> i don't believe that the Republicans were nearly as united as you
> suggest.
>
> On Thu, Apr 08, 2010 at 01:04:54PM -0400, SA wrote:
>
>> Yes. The Republicans' intention was to revolutionize the South, not
>> to leave behind a Jim Crow state. (C. Vann Woodward showed decades
>> ago that Jim Crow only began after the crushing of Populism, in
>> 1896-1900.) It turned out, though, that they had underestimated how
>> revolutionary they needed to be to achieve their ends - e.g., they
>> would have needed to redistribute property.

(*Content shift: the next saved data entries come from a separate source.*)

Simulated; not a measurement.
{"formula": "CeNpS3", "space_group": "Pnma", "property": "relaxed structure and formation energy", "method": {"name": "r²SCAN", "program": "dft", "known_error": "On compounds of Pa to Cm in our tests, with or without rVV10, it missed over 50 measured formation enthalpies by 0.07 to 0.08 eV per atom and 147 volumes by 2.2% on average. Its competing phases and elements may have used any of our builds. Put on one zero, their energies agreed within 0.13 meV per atom in nine of ten, but about one magnetic run in fifty ended in another state."}, "notes": ["A learned potential took the relaxation's first steps, and DFT finished it. No distortion of lower symmetry was looked for, except any that an order of spins or orbitals brings, so the crystal may be unstable against one.", "The hull is built from a list of measured and predicted phases of these elements, in the same method. Most of those were relaxed by a learned potential and then loosely by DFT, which in a few left the potential's cell as it was.", "In our tests the cohesive energies of Th to Cm missed by up to 1 eV per atom.", "A label such as S1 counts that element's sites, in the structure's order.", "The formation energy is relative to fcc Ce, α-Np and orthorhombic S₈.", "Our list of phases has no other structure of this formula, so none was compared.", "r²SCAN leaves the 4f electron of trivalent Ce at the Fermi level, which can make an insulator a metal. A partly filled 4f shell has several states in r²SCAN, and a calculation can end in one that is up to 0.1 eV per atom above the lowest.", "A partly filled 5f shell has several states in r²SCAN, and a calculation can end in one that is up to 0.1 eV per atom above the lowest, with another gap and another ranking of the magnetic orders.", "The moments on neptunium are the spins alone, without the orbital moment, which opposes the spin and is usually as large or larger. The real moments on neptunium, and their order, may be quite different, or they may vanish.", "Neptunium has no stable isotope, so this crystal is radioactive.", "r²SCAN can choose the wrong magnetic order, or give one to a crystal that really has none.", "The moment on Ce is the spin alone, without the orbital moment, which opposes the spin and is usually larger."], "caution": "Some of these results are doubtful; see the notes after them.", "structure": {"cell": {"a": 7.534, "b": 4.078, "c": 15.5}, "sites": [["Ce", "4c", 0.1388, 0.25, 0.2051], ["Np", "4c", 0.2644, 0.25, 0.9569], ["S", "4c", 0.0111, 0.25, 0.3932], ["S", "4c", 0.1499, 0.25, 0.7815], ["S", "4c", 0.3743, 0.25, 0.5651]], "relaxed_in": "r²SCAN", "before_relaxation": {"source": "a calculated one from the Alexandria database", "left_out_as_compressed": true, "compared_with": "the relaxed cell, which is over 3% larger"}}, "values": {"formation_energy_eV_per_atom": -2.296, "energy_above_hull_meV_per_atom": 5, "cohesive_energy_eV_per_atom": 5.74, "band_gap_eV": 0.26, "gap_is_direct": true, "least_direct_gap_eV": 0.26, "density_g_per_cm3": 6.6, "volume_Å3_per_atom": 23.81, "magnetic_order": "antiferromagnetic", "kind_of_order_is_decided_in_this_method": false, "net_moment_μB_per_formula_unit": 0.0, "dimensions_of_bonding": 3, "is_polar": false, "nearest_neighbours_Å": {"Np–S": 2.83, "Ce–S": 2.85}, "neighbours": {"Ce": "8 S at 2.85 to 3.19 Å", "Np": "7 S at 2.83 to 2.98 Å", "S1": "3 Np (2 at 2.83 and 1 at 2.98 Å) and 2 Ce at 3.07 and 3.19 Å", "S2": "4 Ce (2 at 2.85 and 2 at 2.99 Å) and 1 Np at 2.85 Å", "S3": "3 Np (2 at 2.84 and 1 at 2.96 Å) and 2 Ce at 2.98 Å"}, "shortest_distances_of_other_pairs_Å": {"Ce–Np": 3.96}, "lowest_mixture_of_other_formulas": [{"formula": "Ce2S3", "space_group": "Pnma", "share_of_atoms": 0.5, "formation_energy_eV_per_atom": -2.422, "structure_is_from": "the Materials Project"}, {"formula": "Np2S3", "space_group": "Pnma", "share_of_atoms": 0.5, "formation_energy_eV_per_atom": -2.181, "structure_is_from": "the Materials Project"}], "energy_above_that_mixture_meV_per_atom": 5}, "notes_on_the_results": {"notes": ["Through its 8 S, Ce shares faces with 4 Ce and 1 Np, edges with 4 Np, and corners with 4 Ce and 5 Np. Through its 7 S, Np shares a face with 1 Ce, edges with 4 Ce and 6 Np, and corners with 5 Ce.", "The relaxed crystal is itself among the listed phases, one from Alexandria.", "The magnetic order is undecided, since the lowest states are too close to rank with confidence.", "In its magnetic order, a distortion shifts atoms by up to 0.01 Å, which is averaged out in the structure that is given.", "Its gap is called direct or indirect in the zone of the magnetic cell, which is twice as large as the crystal's primitive cell and folds its bands. r²SCAN puts the filled 5f levels of neptunium too high and the empty ones too low, so the real gap may be much wider than r²SCAN's.", "A further run with spin–orbit coupling didn't finish."]}, "run_times": {"relaxation_and_ground_state": ["The learned potential PET-OMat, first guess at the structure, which DFT may not use (20 atoms): 9 s on 4 vCPUs (AMD EPYC).", "r²SCAN single point (20 atoms, 24 k-points, spin-polarised): 46 min on 4 vCPUs (Intel Xeon).", "r²SCAN single point, 60 runs (spin-polarised): from 76 s (20 atoms, 96 k-points, light settings) to 71 min (40 atoms, 48 k-points) on 16 vCPUs, summing to 16 h.", "r²SCAN relaxation, with its SCF unconverged, 7 runs (spin-polarised): from 4.7 min (20 atoms, 100 k-points) to 10 min (20 atoms, 84 k-points) on 16 vCPUs (Intel Xeon), summing to 50 min.", "r²SCAN relaxation, 2 runs (20 atoms, spin-polarised): 18 min (100 k-points, 6 steps) and 40 min (80 k-points, 8 steps) on 16 vCPUs.", "r²SCAN relaxation, 5 runs (spin-polarised): from 32 min (20 atoms, 84 k-points, 9 steps) to 95 min (40 atoms, 24 k-points, 8 steps) on 32 vCPUs (Intel Xeon), summing to 5.3 h.", "r²SCAN single point, with its SCF unconverged, 4 runs (20 atoms, 80 k-points, spin-polarised, light settings): 6.2 to 7.1 min each on 16 vCPUs (Intel Xeon), summing to 26 min.", "r²SCAN single point with band energies, 3 runs (40 atoms, spin-polarised): from 28 min (18 k-points, bands at 14 k-points) to 2.0 h (48 k-points, bands at 86 k-points) on 16 vCPUs (Intel Xeon), summing to 3.8 h.", "r²SCAN+SOC single point with band energies, with its SCF unconverged, 2 runs (40 atoms, 18 k-points, bands at 14 k-points): 1.7 to 2.9 h each on 16 vCPUs (Intel Xeon).", "r²SCAN+SOC single point with band energies, unfinished (40 atoms, 18 k-points, bands at 14 k-points): 5.0 h on 32 vCPUs (Intel Xeon).", "Together these used 766 vCPU-hours."]}}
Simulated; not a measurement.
{"formula": "NiO", "space_group": "Fm-3m", "property": "refractive index and optical absorption", "method": {"name": "r²SCAN+U by independent particles, moved to HSE06's gap, without excitons, local fields, phonons or spin–orbit coupling", "program": "dft", "known_error": "We have no test on magnets, and in our tests on 54 other crystals with direct gaps over 1.2 eV, it missed the refractive index measured below the gap by 3% on average."}, "notes": ["In a magnet one shift for all transitions is crude, and those within an ion's own shell, which colour many such crystals, are missing. Its magnetic order, with its orbitals, has less symmetry than the given structure, and so adds to any difference between polarisations. Domains, or warmth, would average that part out.", "The onsets share the error of HSE06's gap. In our tests on 44 magnetic insulators of 3d metals, HSE06 missed the measured gap, mostly an edge of absorption, by 0.7 eV on average, and was usually too wide.", "The remaining notes are on the crystal's structure and ground state.", "In our tests on oxides of divalent Mn or Ni, the gap in r²SCAN with a U was mostly too narrow, by up to 1.8 eV.", "r²SCAN+U can choose the wrong magnetic order, or give one to a crystal that really has none."], "caution": "Some of these results are doubtful; see the notes after them.", "values": {"refractive_index_at_long_wavelengths": 2.19, "electronic_permittivity": 4.78, "refractive_index_at_589_nm": 2.25, "abbe_number": 25, "onset_of_direct_absorption_at_1_per_μm_eV": 4.99, "onset_above_band_gap_eV": 0.51, "onset_of_direct_absorption_at_10_per_μm_eV": 5.02, "direct_absorption_at_589_nm_per_μm": 0, "efficiency_of_an_ideal_solar_cell_0.5_μm_thick_by_direct_absorption_percent": 0.0}, "measured": ["The measured optical gap is 3.8 eV, at an unstated temperature, by optical reflectance, taken here to be of the form with space group Fm-3m (quoted by Aytan et al., arXiv:1710.06386, 2017).", "The measured electronic permittivity is 5.25, at room temperature, by infrared reflectivity, on a single crystal (Kant et al., 2010).", "The measured refractive index is 2.37, for light of 671 nm (assessed by Fleischer et al., U.S. Geological Survey Bulletin 1627, 1984).", "A measured optical gap includes the effect of vibrations, which usually narrow it, by as much as 1 eV in the widest gaps. The exciton's binding lowers it too, and only some calculations include that. It can lie above a calculated one where the gap is indirect or forbidden, or where it is read from a Tauc plot, which depends on the kind of transition that is assumed.", "An index that is measured with visible or near-infrared light lies above its long-wavelength limit, and the more so the nearer the light is to the gap.", "Measured: electronic permittivity 5.4.", "Measured: electronic permittivity 5.7 (298 K).", "Measured: refractive index 2.27 (bunsenite, rock-salt, at 671 nm)."], "structure": {"cell": {"a": 4.183}, "sites": [["Ni", "4a", 0, 0, 0], ["O", "4b", 0.5, 0.5, 0.5]], "relaxed_in": "r²SCAN+U (U = 2.4 eV on Ni)", "starting_structure": "a measured one from the Crystallography Open Database"}, "ground_state": {"method": "r²SCAN+U", "program": "dft", "energy_above_hull_meV_per_atom": 0, "magnetic_order": "antiferromagnetic"}, "notes_on_the_results": {"notes": ["Every transition is moved up by 1.12 eV, which makes the least direct gap 4.99 eV, as in HSE06. The band gap in HSE06 is 4.47 eV, and without phonons nothing is absorbed between the two.", "The transition across r²SCAN+U's least direct gap is weak: its Kane energy 2|p|²/m is 0.46 eV, as a mean over polarisations. The first transition at that point whose mean Kane energy is 1 eV or more lies 0.36 eV higher. But absorption is strong just above that gap, so the transition across the least direct gap doesn't describe the edge.", "Up to 12 eV, the mean ε₂, smoothed, has peaks of 14 at 5.8 eV and 3.3 at 10.5 eV.", "The order of its spins splits polarisations that the given structure makes alike, so the spread of the onsets is unsure, and the birefringence may owe something to that order.", "The remaining notes are on the crystal's structure and ground state.", "The lowest calculated mixture of competing phases rests on the fitted energy of Ni, with which that metal's compounds are usually off by 0.1 eV for each of its atoms, and seldom by over 0.3. Alloys and other metal-rich compounds of Ni are left out in r²SCAN+U, and one of them might lower the mixture."]}, "run_times": {"this_property": ["HSE06 single point with band energies (4 atoms, 196 k-points, bands at 4 k-points, spin-polarised): 20 s on 16 vCPUs (Intel Xeon).", "r²SCAN+U single point with independent-particle optics, 2 runs (4 atoms, 1,323 k-points, spin-polarised): 9 s (1 k-point for the optics, 17 empty bands) and 2.4 min (21 empty bands) on 4 vCPUs (Intel Xeon).", "Together these used 15 vCPU-minutes."]}}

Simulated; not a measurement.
{"formula": "ZnIn2SnP4", "space_group": "I-42m", "property": "point defect", "of": {"defect": "C on P's site"}, "method": {"name": "r²SCAN supercell at one k-point, searched from several starting structures in PBEsol, corrected for its size, and set against HSE06's band edges", "program": "VASP 6.6.1, with our DFT code for the band edges and the permittivity, and pydefect 0.10.1 for the correction", "known_error": "Twenty-four acceptors' levels were 0.26 eV from measured ones on average, and mostly too deep; formation energies were 0.5 eV off for Schottky and Frenkel pairs, nearly all in halides, and a like calculation of neutral oxygen vacancies was 0.8 eV off."}, "notes": ["Only the nearest neighbours are listed, so longer bonds may be left out."], "caution": "Some of these results are doubtful; see the notes after them.", "values": {"host_band_gap_eV": 1.46, "stable_charges": [0, -1], "transition_levels": [{"charges": "0/-1", "above_valence_band_eV": 0.03, "below_conduction_band_eV": 1.42, "kind": "shallow acceptor"}], "formation_energy_with_fermi_level_at_valence_band_top_eV": {"0": 3.24, "-1": 3.27}, "formation_energy_with_fermi_level_in_mid_gap_eV": 2.54, "growth_for_these_energies": {"favours_the_defect": "most", "chemical_potentials_from_elements_at_0_K_eV": {"C": 0.0, "P": -0.48}, "in_equilibrium_with": ["the phases into which the crystal would decompose, in its place", "elemental C", "elemental Sn", "solid ZnSnP₂ from the Materials Project", "solid Zn₃P₂ from the Materials Project"]}}, "structure": {"cell": {"a": 5.775, "c": 11.587}, "sites": [["Zn", "2a", 0, 0, 0], ["In", "4d", 0, 0.5, 0.25], ["Sn", "2b", 0, 0, 0.5], ["P", "8i", 0.2401, 0.2401, 0.1189]], "relaxed_in": "r²SCAN", "starting_structure": "a calculated one, made by putting other elements into a structure from the Materials Project or the Crystallography Open Database and relaxing it with the learned potential PET-OMat"}, "ground_state": {"method": "r²SCAN", "program": "our DFT code", "energy_above_hull_meV_per_atom": 8, "magnetic_order": "none"}, "notes_on_the_results": {"notes": ["Charges from +3 to −1 were calculated, in a supercell of 48 atoms whose images lie 10.8 Å apart. There, at one mean-value k-point, away from Γ, VASP relaxed 16 defect structures with PBEsol, and then, with r²SCAN, the best at each charge that the defect held. A relaxation stops, often at its first step in the second functional, once it is predicted to gain under 4 meV more in the first or 8 meV in the second, and that gain is counted. One that runs out of steps may have up to 50 meV left. The size correction (after Kumagai and Oba) uses a static permittivity of 12.8.", "Aligned by the mean electrostatic potential, HSE06's valence-band top lies 0.26 eV below r²SCAN's, and its conduction-band bottom 0.12 eV above r²SCAN's, whose gap is 1.08 eV with the supercell's settings. These values leave out spin–orbit coupling, which narrows the ground state's gap by 0.03 eV. Unless it is said below, a deep level stays put while those edges move, so its depth changes by that edge's shift.", "The level (0/−1) is shallow: no deeper state of its hole was found by a search that began in PBEsol, and a hydrogen-like model with a calculated band mass of 0.41 free-electron masses binds it by roughly 0.034 eV.", "At a charge of −1, it has 1 Zn at 2.06 Å, 1 Sn at 2.18 Å and 2 In at 2.23 Å, where P had 1 Zn at 2.40 Å, 1 Sn at 2.53 Å and 2 In at 2.55 Å.", "These energies put the crystal 8 meV per atom above its competing phases of other formulas, which is within the functional's error, so it is taken as level with them, which narrows the chemical potentials' range or fixes them.", "With the Fermi level at the valence-band top, the formation energy is 4.56 eV at a charge of +3, 4.22 eV at +2 and 4.34 eV at +1. By these runs those charges are never stable, and in a larger cell the defect may not keep them.", "The remaining notes are on the crystal's structure and ground state.", "At its size, the gap in r²SCAN is typically 20 to 40% too narrow, by our tests, and can be under half the real one."]}, "run_times": {"this_property": ["Our DFT code, r²SCAN single point (8 atoms, 75 k-points): 7 s on 4 vCPUs (AMD EPYC).", "Our DFT code, HSE06 single point with band energies (8 atoms, 75 k-points, bands at 3 k-points): 55 s on 16 vCPUs (AMD EPYC).", "Our DFT code, r²SCAN single point with band energies (8 atoms, 5×5×5 k-mesh, bands at 4 k-points): 8 s on 4 vCPUs (AMD EPYC).", "Our DFT code, r²SCAN DFPT Γ-point phonons, permittivity and Born charges with their ground state (8 atoms, 147 k-points, 8×8×8 k-mesh for the density and further k-points of its own for the field's response): 92 s on 16 vCPUs (AMD EPYC).", "pydefect, finite-size charge corrections, 17 runs: 2 to 4 s each on 4 vCPUs (AMD EPYC), summing to 50 s.", "Its runs, timed or not, include those on the perfect crystal, and any on an element, but not those behind its hull of competing phases."]}}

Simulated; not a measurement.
{"property": "adsorption energy", "adsorbate": "SiH3Cl", "adsorbate_name": "chlorosilane", "adsorbate_formula": "H3ClSi", "surface": "TiN(111), with a full layer of NH in the places of the next N", "series": ["Adsorption of the chlorosilanes on TiN(111), with a full layer of NH in the places of the next N, changing the number of Cl"], "definition": "The energy of the slab with one adsorbate, less those of the relaxed clean slab and the free adsorbate, so that a negative one means binding. It has no zero-point, thermal or spin–orbit term.", "method": "Plane-wave PAW DFT, with a dipole correction and Gaussian smearing of 0.2 eV, extrapolated to none. r²SCAN+rVV10 relaxed the slabs at a cutoff of 570 eV with a shifted 2×2 mesh, and their energies are single points with a shifted 3×3 mesh. rev-vdW-DF2 and vdW-DF2 each relaxed the lowest structure and its references again, with no search of its own (so a looser form may be lower in it) and with the slab scaled to its own lattice, at 510 eV (570 for vdW-DF2). The free adsorbate is in a box, at Γ with 0.01 eV of smearing. The DFT code's cutoffs are the middle of a smooth edge, and its single points have its search for lower electronic states. The slab's runs have no spin.", "slab": "The slab was cut from the bulk crystal, with 7 atomic layers, of which 4 are Ti. The lowest 3 are held at the bulk's places. A held layer of O covers its back. Its cell has 48 Ti, 48 N, 12 H and 12 O, and one adsorbate on one side, which is 1.08 per nm².", "search": "The learned potential PET-MAD with D3 and another learned potential proposed poses from 208 starts and 48 further moves. DFT took a few steps in 10 trials, and went on to relax 3. The search was for the whole molecule, and didn't look for its reactions, whose products may lie much lower. Starts were put in contact, so a barrier may lie between the gas and a structure here.", "known_errors": "This sort of face wasn't checked against measurements. On others r²SCAN+rVV10 mostly bound small adsorbates too strongly, with mean errors of 23% for atoms, radicals and CO on bare metals, 31% for other molecules there and 41% on bare conducting compounds. Against the RPA on its own structures, on Cu, Ru, Mo and TiN, r²SCAN+rVV10 bound molecules more strongly by 0.42 eV on average (44%, in 38 cases), and atoms and radicals by 0.45 eV (12%, in 17). rev-vdW-DF2 did so by 21% and 13%. In 70 random cases, two searches that were at least as thorough as this one differed by over 0.05 eV in five (by up to 1.2 eV, or about 50%), and in a sixth only one of them found a minimum with the molecule whole. So a lower structure is missed in a few per cent or more. In 25 cases, 1.3 to 2 times the area moved the energy by 0.02 eV on average (1%), and 0.19 at most. On ten metallic faces two more held layers moved CO's and O's energies by 0.06 eV on average (2%), and by 0.13 at most.", "notes": ["The full, ordered layer is an idealised ending."], "adsorption_energy_eV": {"r²SCAN+rVV10": -0.29, "rev-vdW-DF2": -0.26, "vdW-DF2": -0.28}, "agreement": "The 3 functionals agree on the sign. They span 0.03 eV, or 10% of r²SCAN+rVV10's value.", "in_r²SCAN+rVV10": {"geometry": {"about": "A bond here is a distance within 0.4 Å of the sum of two covalent radii, or 0.3 Å with H.", "binding": "No atom of it is within bonding distance of the surface, and it has no ordinary hydrogen bond.", "pair_that_comes_nearest_to_a_bond_ang": {"adsorbate Si to surface H": 2.93}, "height_of_its_lowest_Cl_over_the_outermost_N_ang": 3.37, "its_most_changed_bonds_free_and_adsorbed_ang": {"Si–Cl": [[2.053, 2.059]], "Si–H": [[1.477, 1.479], [1.477, 1.479], [1.477, 1.479]]}, "largest_move_in_the_slab_but_for_H_ang": {"Ti": 0.01}, "shortest_distance_to_its_periodic_images_ang": 7.88}, "parts_of_the_energy_eV": {"straining_the_slab": 0.01, "straining_the_adsorbate": 0.0, "joining_the_two_in_those_shapes": -0.3}, "rVV10's_term_within_the_whole_eV": -0.2, "bader_charges_e": {"net_on_the_adsorbate's_atoms": -0.01}, "dipole_of_the_free_adsorbate_debye": 1.23, "work_function_clean_and_covered_eV": [2.49, 2.52], "vibrations": {"about": "Harmonic and unscaled. The slab is fixed. Modes against the surface are rough, and those under 100 cm⁻¹ aren't listed.", "free_per_cm": [2257, 2256, 2244, 952, 952, 946, 660, 660, 545], "adsorbed_per_cm": [2249, 2248, 2233, 946, 940, 934, 660, 654, 534, 149], "change_of_zero_point_energy_on_adsorption_eV": 0.02}, "structure": {"about": "In Å, from the slab's nearest atom, with z along the outward normal.", "cell_ang": [[10.347, 0.0, 0.0], [-5.174, 8.961, 0.0], [0.0, 0.0, 27.0]], "adsorbate": ["Si -0.75 1.37 2.48", "H -1.56 0.33 1.82", "H 0.56 1.53 1.80", "H -0.56 1.05 3.91", "Cl -1.76 3.16 2.36"], "nearest_atoms_of_the_slab": ["H 0.00 0.00 0.00", "H -2.66 1.58 0.00", "H -0.04 3.10 0.00", "H 2.57 1.55 0.01", "H -2.62 -1.45 0.01", "H -2.60 4.51 0.00", "N -0.02 0.06 -1.01", "N -0.02 3.05 -1.01", "N -2.61 1.56 -1.01", "N 2.56 1.55 -1.00", "N -2.61 -1.43 -1.00", "N -2.61 4.54 -1.01", "Ti 0.84 1.56 -2.07", "Ti -1.75 0.07 -2.07"]}}, "as_the_other_functionals_relaxed_it": {"rev-vdW-DF2": {"lattice_longer_by_percent": 0.1, "distance_from_its_Si_to_H_ang": 2.98}, "vdW-DF2": {"lattice_longer_by_percent": 2.5, "distance_from_its_Cl_to_H_ang": 2.89}}, "orbital_levels_from_the_vacuum_eV": {"about": "An empty level within 1.2 eV of the vacuum is left out.", "r²SCAN+rVV10": {"free_adsorbate": {"highest_filled": -8.0}}}, "runs_below": "They are those on the slab with its adsorbate, and any that ran out of memory. The references' had like inputs, and are left out with their warnings. The first steps were stopped after six on purpose, which the DFT code can call a failure.", "run_times": ["relaxations with a learned potential, and not DFT (125 atoms): 16 s on one shared H100.", "search for poses with the learned potential PET-MAD-S 1.6.0 and D3 (125 atoms): 1,235 s on 16 vCPUs (AMD EPYC).", "r²SCAN+rVV10 first steps from several poses in the DFT code, 3 runs (125 atoms): 720 to 1,776 s each on 8 vCPUs (Intel Xeon).", "r²SCAN+rVV10 relaxation, 3 runs (125 atoms): 101 to 293 s each on 8 vCPUs (AMD EPYC, Intel Xeon).", "r²SCAN+rVV10 forces at displaced structures, for vibrations, in the DFT code (125 atoms): 7,578 s on 8 vCPUs (Intel Xeon).", "run in the DFT code that needed more memory: 460 s on 8 vCPUs (AMD EPYC).", "r²SCAN+rVV10 single point (125 atoms): 368 s on 16 vCPUs (AMD EPYC).", "r²SCAN+rVV10 single point (125 atoms): 511 s on 8 vCPUs (Intel Xeon).", "rev-vdW-DF2 relaxation (125 atoms): 409 s on 8 vCPUs (Intel Xeon).", "rev-vdW-DF2 single point (125 atoms): 109 s on 8 vCPUs (AMD EPYC).", "vdW-DF2 relaxation (125 atoms): 737 s on 8 vCPUs (AMD EPYC).", "vdW-DF2 single point (125 atoms): 122 s on 8 vCPUs (AMD EPYC)."]}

Nothing in the American
>> political tradition prepared them to do any such thing, so while a
>> few of the most advanced Republicans supported such radical steps,
>> the bulk of Northern opinion felt that with Reconstruction they had
>> stumbled a "quagmire" and that they needed an "exit strategy."
>>
When I say "the Republicans' intention was to revolutionize the South," I mean in the aftermath of the war, when even the moderates realized that in the absence of a reconstruction of Southern society the Bourbons would retake power. There was, after all, a Reconstruction. Congress did pass the initial Radical proposals, create the Freedmen's Bureau, etc. They just weren't willing to go nearly as far they would have needed to.